§ **COMPLETE THE FOLLOWING**
[A] According to the text on the OTQMS algorithm, which optimizer is used for training, and with what learning rate?
[B] Decide whether each of these statements agrees with the text on the OTQMS algorithm, answering yes or no and quoting the words that settle it: (i) Samples are drawn from each source at random. (ii) The Static-Exact variant reaches a higher figure than the dynamic strategy. (iii) OTQMS can also be used in multi-task learning scenarios.

§ **DOCUMENT SEGMENT**
■ ■ ■ ■
OTQMS Practical Algorithm: The core innovation is a Dynamic Strategy—since target-task samples are scarce and direct estimation of \(\theta_0\) from limited data is unreliable, an iterative update scheme is adopted: at each epoch, the current \(\theta_0\) estimate is used to compute the optimal transfer quantities; samples are then drawn randomly from each source according to these quantities to form a new training set; training continues to update \(\theta_0\); and transfer quantities are recomputed at the next epoch. The Fisher information matrix \(J\) is approximated using the empirical Fisher (outer product of gradients of the training loss). The algorithm is architecture-agnostic and compatible with ViT, LoRA, and other architectures.

Loss & Training¶

Cross-entropy loss (corresponding to negative log-likelihood)
Adam optimizer with learning rate \(1\text{e-}5\)
Early stopping: highest accuracy within 5 epochs
Fisher information matrix approximated via gradients of the training loss

Key Experimental Results¶

Dataset	Metric	OTQMS	AllSources∪Target	Gain
DomainNet (Avg)	Accuracy	55.8%	54.3%	+1.5%
Office-Home (Avg)	Accuracy	78.2%	77.2%	+1.0%
DomainNet	Training Time	—	—	−35.19%
DomainNet	Sample Usage	—	—	−47.85%

Comparison with other baselines (10-shot, DomainNet Avg):

Method	Avg Accuracy
Target-Only	16.7%
H-ensemble	43.8%
MCW	43.9%
WADN	50.5%
MADA (ViT-S)	40.5%
AllSources∪Target	54.3%
OTQMS	55.8%

Ablation Study¶

Dynamic vs. Static Strategy: The dynamic strategy (78.2%) substantially outperforms all static variants (Static-Under 77.2%, Static-Exact 68.7%, Static-Over 71.5%), validating the necessity of per-epoch transfer quantity updates.
Generalization across Shot Settings: From 5-shot to 100-shot, OTQMS consistently outperforms AllSources∪Target and Target-Only, demonstrating stable advantages across shot configurations.
LoRA Compatibility: Effective on ViT-B + LoRA (OTQMS 82.3% vs. AllSources∪Target 81.1%).
Multi-Task Learning: Also applicable to multi-task learning scenarios (OTQMS 83.5% vs. Single-task 71.4% on Office-Home).
Domain Preference Analysis: Visualizations show that OTQMS preferentially selects source domains similar to the target domain (e.g., when the target is Clipart, it favors Real, Painting, and Sketch), consistent with intuition.

Highlights & Insights¶

Tight Theory–Practice Integration: The derivation proceeds from a complete 1D single-source analysis to high-dimensional multi-source extensions and finally to a practical algorithm, with clear hierarchy and rigorous logic.
Elegant Bias–Variance Decomposition: The generalization error is explicitly decomposed into a variance term (reduced by more data) and a bias term (increased by irrelevant data), revealing the fundamental reason why "more data is not always better."
Data Efficiency: Beyond accuracy gains, the method substantially reduces training time and data usage (approximately 50% fewer training samples), offering practical value in large-scale settings.
Architecture-Agnostic: The same framework applies to full fine-tuning of ViT and parameter-efficient LoRA training without architecture-specific modifications.
Interpretable Domain Preference: Analysis of optimal transfer quantities reveals which source domains are most beneficial for the target domain, providing interpretable decision support for transfer learning.
■ ■ ■ ■
§ **PROVIDED MATERIAL**
[SevenNet-l3i5 (machine-learned potential)] ordered CoGe₀.₅Si₀.₅ (space group P2₁, no. 4), (0 0 1)-oriented surface, t_film = 4.6 Å: surface energy = 1.7 J/m2
[r²SCAN+rVV10] GeSb2Se4 (space group R3m), sheet, 2 layers: cleavage energy = 0.4 J/m2
[SevenNet-0 (machine-learned potential)] gamma′-WCo₃, (1 1 1)-oriented surface, t_film = 6.2 Å: surface energy = 2.8 J/m2
[PET-MAD-S 1.6 (machine-learned potential)] Cd₅HgS₂Se₄ (space group P3m1, no. 156): elastic tensor component C44 = 13.35 GPa
[DFT-PBE] Al3InN4 (space group Cmmm): Voigt–Reuss–Hill shear modulus = 156.6 GPa, Hill Young's modulus EH = 380.4 GPa
[SevenNet-l3i5 (machine-learned potential)] Mg₂SnGeO₆ (space group R3, no. 146), point defect Si_Ge, 1 of 4 replaced: substitution energy = -2.5 eV
[hybrid DFT (HSE06)] willemite-II Si3N4 (space group I-43d), Se substituting for N, 1 in 16: theoretical largest Eg near the Fermi energy = 3.188 eV, theoretical HOMO-LUMO gap = 0.000 eV; vs experiment: undoped Si3N4 (amorphous): band gap = 5.0 eV (stoichiometric)
[r²SCAN+D3(BJ)] roquesite (copper indium sulfide): theoretical electronic band gap = 0.2 eV; vs experiment: band gap = 1.5 eV (chalcopyrite)
[DFT (r2SCAN)] wurtzite zinc sulphide (space group P6₃mc, no. 186), (101̄0)-oriented surface, t_film = 13.1 Å: E_vac − E_VBM = 6.2 eV; vs experiment: ZnS (phase not stated): ionisation energy = 7.5 eV
[DFT-PBE] ordered Hf₀.₅Zr₀.₅O₂ (space group P2₁, no. 4), point defect Cu_Zr, 1 of 4 replaced: unit cell dimension a = 5.163 Å, b-axis lattice constant = 5.175 Å, cell parameter along the c axis = 5.368 Å, average distance from the dopant site to its 7 nearest neighbors = 2.170 Å, atomic volume change ΔΩ/Ω0 = -0.999 %
[DFT-PBE] NbWS₄, freestanding sheet: workfunction = 5.9 eV
[DFT (LDA)] RhAl₃ (space group P4/mmm, no. 123), (1 1 0)-oriented surface, t_film = 8.0 Å: DOS within ~0.2 eV of EF = 0.537 states/eV per atom
[rev-vdW-DF2] ordered WS₁.₅Se₀.₅ (space group Cm, no. 8), freestanding sheet, 1-layer slab: theoretical electronic band gap = 1.8 eV
[DFT-PBEsol] nickel disilicide (space group Fm3̄m, no. 225): average volume per atom = 13 Å^3/atom; vs experiment: volume = 13.17 Å³/atom (diffraction)
[DFT (r2SCAN)] β-tungsten monoboride (space group Cmcm, no. 63): DOS within ~0.4 eV of EF = 0.353 states/eV per atom
[DFT (r2SCAN)] Al3NP2 (space group Pm): average volume per atom = 16 Å^3/atom
[DFT-PBEsol] TiWTaC₃ (space group P3m1, no. 156): average volume per atom = 10 Å^3/atom
[PBE0] AgHF2 (space group R-3m): theoretical largest Eg near the Fermi energy = 4.502 eV, theoretical HOMO-LUMO gap = 4.502 eV
[DFT-PBE] PdNiGe₂ (space group Pmn2₁, no. 31), (1 0 0)-oriented surface, t_film = 5.3 Å: workfunction = 4.3 eV
[DFT (r2SCAN)] InGaAl2P3As (space group Cm): hole effective mass (harmonic mean over directions) = 0.253 m₀, largest normal-mode wavenumber at the simulation cell's Brillouin-zone center = 419.7 cm-1
[DFT (r2SCAN)] HfNbCN (space group R3m, no. 160), neutral point defect V_N, 28-atom supercell, referenced to the pure elements (remark: doubtful): formation energy = 2.6 eV
[DFT-PBE] ordered Zr₀.₅Ti₀.₅Si (space group Pmn2₁, no. 31): DOS within ~0.2 eV of EF = 0.292 states/eV per atom
[LAK] vacancy-ordered double perovskite rubidium hexaiodoplatinate, neutral point defect I_Pt, 36-atom supercell, referenced to the pure elements (remark: doubtful: it includes the strain energy of another functional's geometry): formation energy = 2.9 eV
[MACE-MPA-0 (machine-learned potential)] MnVC2 (space group P-6m2), neutral V vacancy, 36-atom cell, from the pure elements: formation energy = 3.8 eV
■ ■ ■ ■
§ **ANSWERS TO THE PROBLEMS**
[A] The Adam optimizer is used, with a learning rate of \(1\text{e-}5\).

[B] (i) Yes: "samples are then drawn randomly from each source according to these quantities". (ii) No: "The dynamic strategy (78.2%) substantially outperforms all static variants (Static-Under 77.2%, Static-Exact 68.7%, Static-Over 71.5%)". (iii) Yes: "Also applicable to multi-task learning scenarios".